Daily Form July 28, 2009

Detecting Profitable Patterns For Active Traders

Successful trading without having to be right about the underlying market direction

TUESDAY JULY 28, 2009       05:45 ET

SPY is within two percent of the 100 level which would in essence equate to the 1000 level on the S&P 500 cash index. It has moved up in almost parabolic fashion since early July, and once again yesterday did so on sub-par volume.
The sell off in early July has eliminated the obvious signs of negative divergences in MACD and MFI that I would be looking for to question the continuation of this rally.
Rather I am focusing more on the forex and fixed income market at present and will be staying away from any plays on the equity indices until it becomes clearer whether those anxious to hit the sell button can prevail before the 1000 level is hit.

The Hang Seng Index (HSI) is one of the most lively of the easily accessible global indices and, in my opinion is within a couple of days of reaching the 21,300 milestone - equivalent to a 50% retracement of the historic high from October 2007 and the swing low from a year later.

The Euro has made repeated, and so far unsuccessful, attempts to break above the $1.43 level, and traders in Europe on Tuesday morning are once again pushing the currency back for another attempt.
My contention is that this level needs to break in order to validate a move above the 1000 level on the S&P 500, if and when it comes.

This morning in European trading Germany’s DAX index reveals coiling and constriction of the Bollinger bands on the hourly chart.

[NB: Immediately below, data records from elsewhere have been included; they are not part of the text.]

Within ML-r2SCAN+rVV10, a film of P6̄m2 MoC (101̄0) on P4₂/nmc HgI₂ (001) is found to have an interface dipole barrier of 0.12 eV.
Within ML-r²SCAN, Ag₂BeGeTe₄ (I4̄, tetragonal) is found to have a speed of longitudinal sound waves of 3.54 km s⁻¹.
K4PbBr6 (R-3c) was studied in ML-r2SCAN and r2SCAN+rVV10, where its vibrational part of the static dielectric constant equals 4.30.
Within ML-r²SCAN, Si₃AuO (Pm3̄m, cubic) is found to have an elastic tensor component C12 of 93 GPa.
Within ML-HSE, Ca₂LaBi₅ (I4/mmm, tetragonal) is found to have a bandgap calculated with spin–orbit coupling (SOC) of 0.00 eV.
Within ML-HSE, Ni4O(AsO4)2 (P-1) is found to have an estimated direct band gap of 3.80 eV.
LuIr₃Ga₂ (Cm, monoclinic) was studied in ML-r²SCAN, where its DOS at the Fermi level equals 0.363 per eV per atom.
Within ML-r2SCAN+rVV10, CuMg2TiSe4 (Cm) is found to have a vib. free energy (600 K) of -161 meV per atom.
C₁₂H₉Cl₂Br₅SZn₂ (C2/c, monoclinic) was studied in ML-r2SCAN+rVV10, where its speed of longitudinal sound waves equals 2.64 km s⁻¹.
P₂CoS₄ (Imma, orthorhombic) was studied in ML-r²SCAN, where its volumetric mass density equals 3.05 g/cm³.
Within ML-r²SCAN, Ga₆ZnMn (P4/mmm, tetragonal) is found to have an optical reflectivity R at 450 nm of 74.9 %.
La3ZnO (Pmmm) was studied in ML-r2SCAN+rVV10, where its interband ε_2 at 1.25 eV equals 31.1.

ML estimates for materials that may not exist (not calculations)

At the ML-r²SCAN+rVV10 level, Ba₂ZnSb₂(110) [Ibam]/MgAl₂C₂(0001) [P3̄m1] (remark: this method failed a lab check) shows an ideal work of separation of 0.5 J m⁻².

{"formula": "Si(111) with a HfIr3 overlayer, with As segregated at the interface", "xc": "ML-r2SCAN with HSE06 band edges", "remark": "this method failed a lab check", "Ec − EF at the interface [eV]": 0.51}
{"formula": "PdSn(20-21)", "sg": "P6/mmm", "xc": "ML-r2SCAN", "surface energy σ [J m⁻²]": 1.01}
Within ML-r2SCAN meta-GGA, Sr₃La₂MgPd₂Se₇ in I4/mcm is found to have an effective mass of holes of 1.0 m_e.
Ce₄MnCu₃C₆ in C2/m was studied in ML-r2SCAN meta-GGA, where its estimated electronic band gap equals 0.0 eV.
Within ML-r2SCAN+rVV10, two-layer Sb₃S₄ (remark: this method failed a lab check) is found to have a separation energy per unit area of 0.33 J m⁻².
Nb2Te3CrBr4 in P1 was studied in ML-G0W0 with spin-orbit coupling, where its estimated electronic band gap equals 1.0 eV.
Surrogate-model predictions for known or invented materials.

ML-r²SCAN run on C8H20N2O2Sn in Aea2 finished: static k value = 4.1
Learned estimates of DFT results for materials that may not exist

1. Sr4SbTeAs [C2], carriers: both: ML-HSE06 with spin-orbit coupling where it matters, averaged at 300 K mean hole mass in HSE06 0.63 mₑ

Along with other key European indices, a pattern is emerging where they to seem to spend most of each morning trading in a holding pattern waiting for directional cues from US data.
The narrowing of the volatility bands suggests that a decisive directional move is imminent.

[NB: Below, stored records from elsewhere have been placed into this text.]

Predictions of a model fitted to DFT for possibly hypothetical materials (not calculations):

ML-r²SCAN run on Re3B on GaN(000-1) finished: interface energy per unit area = 2.6 J/m^2
ML-r2SCAN+rVV10 run on monoclinic Cs6Mn3SeO8 (C2/c, #15) finished: estimated band gap = 0.6 eV
ML-HSE06 + SOC run on interface of In0.3125Ga0.6875As0.75P0.25 with Al0.25Ga0.75As0.3125P0.6875 grown on In0.625Ga0.375P(001) (remark: this method failed a lab check) finished: CBO (Al0.25Ga0.75As0.3125P0.6875 relative to In0.3125Ga0.6875As0.75P0.25) = 0.3 eV
ML-r2SCAN with HSE06 band edges run on HfIr3/AlGaSb2(001) Schottky junction (remark: this method failed a lab check) finished: n-type Schottky barrier height = 0.5 eV
ML-r²SCAN run on cubic NiInBi (F-43m, #216) finished: formation energy per atom = 0.0 eV/atom
ML-r²SCAN run on monoclinic Ti3CuGa3(40-1) (C2/m, #12) finished: γ_surf = 1.8 J/m^2
ML-r²SCAN run on interface between largely disordered PbTi and Al2O3, with 7 O/nm² at the interface (remark: a learned potential made the glass) finished: work of separation with slabs frozen at the interface geometry = 2.7 J/m^2
ML-r2SCAN+rVV10 run on amorphous scandium gallium germanium oxide (Ga/(Sc+Ga+Ge) = 0.25, Ge/(Sc+Ga+Ge) = 0.06) (remark: a learned potential made the glass) finished: per-atom formation energy = -3.2 eV/atom
ML-r2SCAN+rVV10 run on monoclinic C12H8N6 (P2_1/c, #14) finished: effective hole mass = 6 m_e
ML-r²SCAN run on tetragonal CaY2Ni9 (P4/nmm, #129) finished: G = 59 GPa
an ML model of the study of adsorption in HSE06+D4 (starting from r2SCAN's structures) run on hexagonal Th5Tl3Mg(21-30) (P6_3/mcm, #193) finished: adsorption energy ΔE_H calculated with HSE06+D4 = -1.1 eV
ML-r²SCAN run on tetragonal PdAu4Zn5 (P4/mmm, #123) finished: formation energy per atom = -0.3 eV/atom
ML-r²SCAN run on monoclinic La6Zr6N11 (C2/m, #12) finished: G = 101 GPa
ML-HSE06 run on KNdS2 (R-3m) finished: high-frequency dielectric constant = 4.4
ML-r²SCAN run on amorphous indium silicon lanthanum yttrium oxide (Si/(In+Si+La+Y) = 0.31, La/(In+Si+La+Y) = 0.1, Y/(In+Si+La+Y) = 0.09) (remark: a learned potential made the glass) finished: DC dielectric constant = 13
ML-r²SCAN run on tetragonal potassium tetraperoxoniobate(V) (I-42m, #121) finished: effective hole mass = 6 m_e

Estimates, from a fitted model

For each compound: ML-estimated highest phonon frequency [cm^-1]; ML-estimated point of fusion [K]; ML-estimated linear thermal expansion coefficient [10⁻⁶/K]
Ce5As2Cl3O9 = 690 1700 11.9
Mn3As4 (P21/c) = 260 1100 17.2
Mn<sub>0.6</sub>Fe<sub>0.4</sub>CO<sub>3</sub> = 1446 1200 11.7
FeGa<sub>2</sub>O<sub>10</sub>Se<sub>3</sub> = 886 1000 12.9
Ca2O4 = 897 1700 16.7
GaSe2 = 307 1100 12.4
Ce<sub>2</sub>Se<sub>2</sub>O = 329 2000 13.4
Mg<sub>2</sub>InVTe<sub>6</sub> (magnesium indium vanadium telluride) = 306 940 13.7
Cs<sub>2</sub>LiInI<sub>6</sub> (cesium lithium indium iodide) = 221 700 37.8
ZnYFeO<sub>4</sub> (zinc yttrium iron oxide) (R-3m) = 664 1800 8.1
Eu2Pt2O7 = 645 1900 6.5
K<sub>4</sub>PdO<sub>3</sub> (potassium palladium oxide) = 517 1100 25.9
Na<sub>2</sub>Mn<sub>3</sub>CoO<sub>8</sub> (sodium manganese cobalt oxide) (Fd-3m) = 664 1400 13.7
V<sub>2</sub>ZnS<sub>4</sub> (vanadium zinc sulfide) = 409 1600 10.1
Mg<sub>0.3</sub>SiNi<sub>1.7</sub>O<sub>4</sub> (Pnma) = 973 1900 10.2
MnCu<sub>2</sub>H<sub>4</sub>C<sub>6</sub>N<sub>2</sub> (P2<sub>1</sub>) = 2925 710 16.1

The patterns identified below should be considered as indicative of eventual price direction in forthcoming trading sessions.
None of these setups should be seen as specifically opportune for the current trading session.
For a more comprehensive listing of price formations detected by our pattern recognition algorithms please visit TradeWithForm

AGG  iShares Lehman Aggregate Bond ETF  

AGG, which tracks the iShares Lehman Aggregate Bond Index, is, unlike most long sector fund charts, starting to display some indications of an approaching correction. The fund SHY which is another fund tracking short term Treasuries has some similar signs.
The fixed income market will be vital to monitor over the coming days as the questions about the Fed's exit strategy and the ability to keep funding these massive auctions is still causing unease.
The one element that cannot be forgotten in considering the debt/GDP ratio is the ratio between the expected growth rate of national income (and therefore tax revenues) on the one hand versus the interest rate that will need to be paid out to the capital markets to adequately fund multi-trillion dollar deficits.
This constitutes the wall of worry which, according to present form, seems to be energizing the equity bulls.

FXA  Currency Shares Australian Dollar  

The Australian dollar has been benefiting as a commodity currency in the overall thematic of growing risk appetite and renewed optimism about an upturn in global activity.
This comes despite evidence that while global trade is no longer declining at the rates seen last year - indeed it would be hard to sustain falling off a cliff - there is precious little evidence of any vigour in trading and shipping data.
The exchange traded fund FXA reveals that the recovery in the Aussie currency has a significant gap from last fall to confront and the risk/reward on the long side for the commodity currencies in general is beginning to look less attractive in the near term.